My hard disk in my laptop suddenly died; one minute I was happily reading files on it, the next I got "I/O errors", and once I shut everything down and restarted, the laptop wouldn't even boot with the drive inside; more detail about that in
https://superuser.com/questions/1263596/troubleshooting-failing-disk-hardware-no-medium-present-on-linux.
As written in that post, after this event, Linux would detect this drive only as:
Code:
Oct 29 21:48:29 mypc kernel: [ 1363.961212] scsi 4:0:0:0: Direct-Access osz osz osz osz osz osz AD04 PQ: 0 ANSI: 6
Oct 29 21:48:29 mypc kernel: [ 1363.964557] sd 4:0:0:0: [sdb] Attached SCSI removable disk
Oct 29 21:48:29 mypc kernel: [ 1363.964978] sd 4:0:0:0: Attached scsi generic sg1 type 0
... and `mount`, `fdisk -l`, or `parted -l` wouldn't even see this drive, the only tools that would see it were:
Code:
$ sudo lshw -class disk -class storage -short
H/W path Device Class Description
===================================================
/0/100/1f.2 storage 7 Series Chipset Family 6-port SATA Controller [A
/0/2 scsi0 storage
/0/2/0.0.0 /dev/sda disk 128GB SanDisk SSD U100
/0/3 scsi4 storage
/0/3/0.0.0 /dev/sdb disk osz osz osz osz
/0/3/0.0.0/0 /dev/sdb disk
$ sudo smartctl --all /dev/sdb
smartctl 6.2 2013-07-26 r3841 [i686-linux-4.4.0-57-generic] (local build)
Copyright (C) 2002-13, Bruce Allen, Christian Franke, www.smartmontools.org
/dev/sdb: Unknown USB bridge [0x05e3:0x0735 (0x4104)]

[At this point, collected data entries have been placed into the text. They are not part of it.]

| crystal | symmetry | case | theory | remark | result | measured |
|---|---|---|---|---|---|---|
| WPO5 | Pnma | +1% biaxial strain in the (001) plane | PBE | doubtful | density of states within about 0.4 eV of the Fermi level 0.363 states/eV per atom | - |
| zincblende gallium phosphide | - | on the lattice of AlP | HSE06@PBE | - | computed smallest direct gap 2.617 eV | unstrained GaP (zincblende, F-43m): smallest direct gap 2.78 eV (300 K) |
| Cs2Cd2Br3F3 | R-3m | - | PBEsol | - | hole mass (harmonic mean over directions) 0.481 m_e; shear modulus (Hill average) 19.58 GPa; Young's modulus (Hill average) 50.61 GPa; elastic constant C11 72.05 GPa; elastic constant C12 28.77 GPa | - |
| ScTlSe2 | R-3m | - | r²SCAN | - | lowest optical phonon at the zone centre (negative if imaginary) 44.82 cm⁻¹ | - |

Please specify device type with the -d option.
Use smartctl -h to get a usage summary
$ sudo smartctl --all -d scsi /dev/sdb
smartctl 6.2 2013-07-26 r3841 [i686-linux-4.4.0-57-generic] (local build)
Copyright (C) 2002-13, Bruce Allen, Christian Franke, www.smartmontools.org
=== START OF INFORMATION SECTION ===
Vendor: osz osz
Product: osz osz osz osz
Revision: AD04
Logical block provisioning type unreported, LBPME=-1, LBPRZ=0
Device type: disk
Local Time is: Sun Oct 29 22:25:01 2017 CET
NO MEDIUM present on device
A mandatory SMART command failed: exiting. To continue, add one or more '-T permissive' options.
So, I tried to do some data recovery via Ultimate Boot CD, however, also Clonezilla and the like failed to detect the drive.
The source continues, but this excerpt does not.